_What you should do:_
An exact, word-for-word copy of the entries is required, beginning at the line that contains "Calculations on InAlSe3" and ending at the last line, both included.

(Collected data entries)

════════════════

Simulation summary

Calculations on Cs2PbZnBr6 in I4/m with PET-OMat-S+D3(BJ) (machine-learned potential) yield a minimum optical phonon frequency ω_min at the Γ point (imaginary modes negative) of 12.32 1/cm.
With SevenNet-0 (machine-learned potential), we obtain for SnGe6Pb in P3m1 (+2.25% biaxial strain in the (0001) plane) a cell volume per atom of 28 Å³ per atom.
With PET-MAD-S 1.6 (machine-learned potential), we obtain for ordered Si0.5Ge0.5 in Pmma (-1.6% uniaxial strain along [001]) a minimum optical phonon frequency ω_min at the Γ point (imaginary modes negative) of 109.2 1/cm.
Calculations on CSi3 in P-4m2 with DFT-LDA yield a minimum optical phonon frequency ω_min at the Γ point (imaginary modes negative) of 191.6 1/cm.
Calculations on Rb3Cr5O9 in P31m with PBE+U yield a cell volume per atom of 25 Å³ per atom.
With GGA-PBEsol, we obtain for antiperovskite Na3OCl (+2% biaxial strain in the (111) plane) (remark: without LO-TO splitting) a highest phonon wavenumber at q = 0 (without LO–TO splitting) of 390 1/cm.
With r2SCAN meta-GGA, we obtain for Mg2ZnO3 in P-3m1 a cell volume per atom of 9 Å³ per atom.
Calculations on a two-dimensional crystal of WSe2 with GGA-PBE yield an E_vac − E_VBM of 5.1 eV.
Calculations on tetrataenite (FeNi) (-1% uniaxial strain along [110]) with GGA-PBEsol yield a minimum optical phonon frequency ω_min at the Γ point (imaginary modes negative) of 210.3 1/cm.
Calculations on HgGa5 in P-6m2 with DFT-LDA (remark: doubtful: it includes the strain energy of another functional's geometry) yield an E_f of 0.1 eV/atom.
Calculations on ScHf3 in P63/mmc (-1.6% uniaxial strain along [0001]) with GGA-PBE yield a calculated electronic band gap of 0.0 eV.
Calculations on Ta4BC in P4/mcc with optB88-vdW (remark: doubtful: it includes the strain energy of another functional's geometry) yield an E_f of -0.4 eV/atom.
Calculations on MnTe in Fm-3m (spins ferromagnetic) with HSE06 hybrid DFT yield a calculated electronic band gap of 0.0 eV. Experiment gives MnTe (NiAs type, P63/mmc) a band gap of 1.27 eV.
With PBE+U, we obtain for Cu3CrF7 in C2/c a lattice constant a of 11.47 Å, a lattice constant b of 7.804 Å, a unit cell dimension c of 7.789 Å and an angle β between the conventional lattice vectors a and c of 117.8 deg.
With GGA-PBE, we obtain for Sr2HfRuO6 in C2/m (-2% biaxial strain in the (001) plane) a magnetic moment per atom of 0.2 Bohr magnetons per atom.
Calculations on WHf3Se5Te3 in P3m1 with GGA-PBE (remark: doubtful: it includes the strain energy of another functional's geometry) yield an E_f of -0.8 eV/atom.
With HSE06 hybrid DFT, we obtain for SrMg2Bi2 in P-3m1 a calculated minimum direct band gap of 1.046 eV.
With SevenNet-0 (machine-learned potential), we obtain for BiGaO3 in I4/mcm a minimum optical phonon frequency ω_min at the Γ point (imaginary modes negative) of -197.1 1/cm.
Calculations on C3Si5 in P3m1 with PET-MAD-S 1.6 (machine-learned potential) yield a cell volume per atom of 12 Å³ per atom.
With GGA-PBEsol, we obtain for wurtzite GaP (on the lattice of AlP) a C33 of 180.3 GPa and a C44 of 42.33 GPa.
With PET-OMat-S+D3(BJ) (machine-learned potential), we obtain for MoSeTe in R3m a minimum optical phonon frequency ω_min at the Γ point (imaginary modes negative) of 142.1 1/cm.
With PET-MAD-S 1.6 (machine-learned potential), we obtain for ordered W0.5Mo0.5O3 in Imma a minimum optical phonon frequency ω_min at the Γ point (imaginary modes negative) of -229.3 1/cm.
Calculations on Ru2Au2CdGe in P-6m2 with GGA-PBE yield a cell volume per atom of 16 Å³ per atom.
Calculations on MnWO4 in P2/c (spins ferromagnetic) with GGA-PBEsol yield an E_f of -2.0 eV/atom. In experiments on MnWO4 (P2/c), the formation enthalpy is -1305 kJ/mol, or -2.255 eV/atom (powder, 298.15 K).
Calculations on TiFeO2F2 in C2/c with PBE+U yield a cell volume per atom of 12 Å³ per atom.
Calculations on ordered Ta0.5Nb0.5WO4 in Cmm2 (-2% biaxial strain in the (010) plane) with r2SCAN meta-GGA yield a distance from oxygen to the furthest atom in its first coordination sphere of 2.085 Å and a strain component in the direction normal to (010) of 0.787 %.
With DFT-LDA, we obtain for a two-dimensional crystal of NbS2 a density of states N(E) averaged over approximately EF ± 0.2 eV of 0.845 states/eV per atom.
With r2SCAN meta-GGA, we obtain for TaW2 in I4/mmm a cell volume per atom of 17 Å³ per atom.
With r²SCAN+rVV10, we obtain for MoB2 in P63/mmc a cell volume per atom of 9 Å³ per atom. Experimentally, MoB2 (P6/mmm) has a volume of 8.14 Å³/atom (diffraction).
Calculations on C40 CrSi2 in P6222 with GGA-PBEsol yield a cell volume per atom of 12 Å³ per atom. In the lab, it shows a volume of 12.02 Å³/atom (diffraction).
Calculations on InAlSe3 in P63/mmc with PBE+D3(BJ) (remark: without LO-TO splitting) yield a highest phonon wavenumber at q = 0 (without LO–TO splitting) of 356 1/cm.
Calculations on Ti2Nb2CN3 in Pmmm (-1% uniaxial strain along [010]) with PET-OMAD-S (machine-learned potential) yield a strain energy Es of 1.848 meV per atom and an axial stress under uniaxial loading (tensile positive) of -5.928 GPa.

════════════════

_Written solution:_
Calculations on InAlSe3 in P63/mmc with PBE+D3(BJ) (remark: without LO-TO splitting) yield a highest phonon wavenumber at q = 0 (without LO–TO splitting) of 356 1/cm.
Calculations on Ti2Nb2CN3 in Pmmm (-1% uniaxial strain along [010]) with PET-OMAD-S (machine-learned potential) yield a strain energy Es of 1.848 meV per atom and an axial stress under uniaxial loading (tensile positive) of -5.928 GPa.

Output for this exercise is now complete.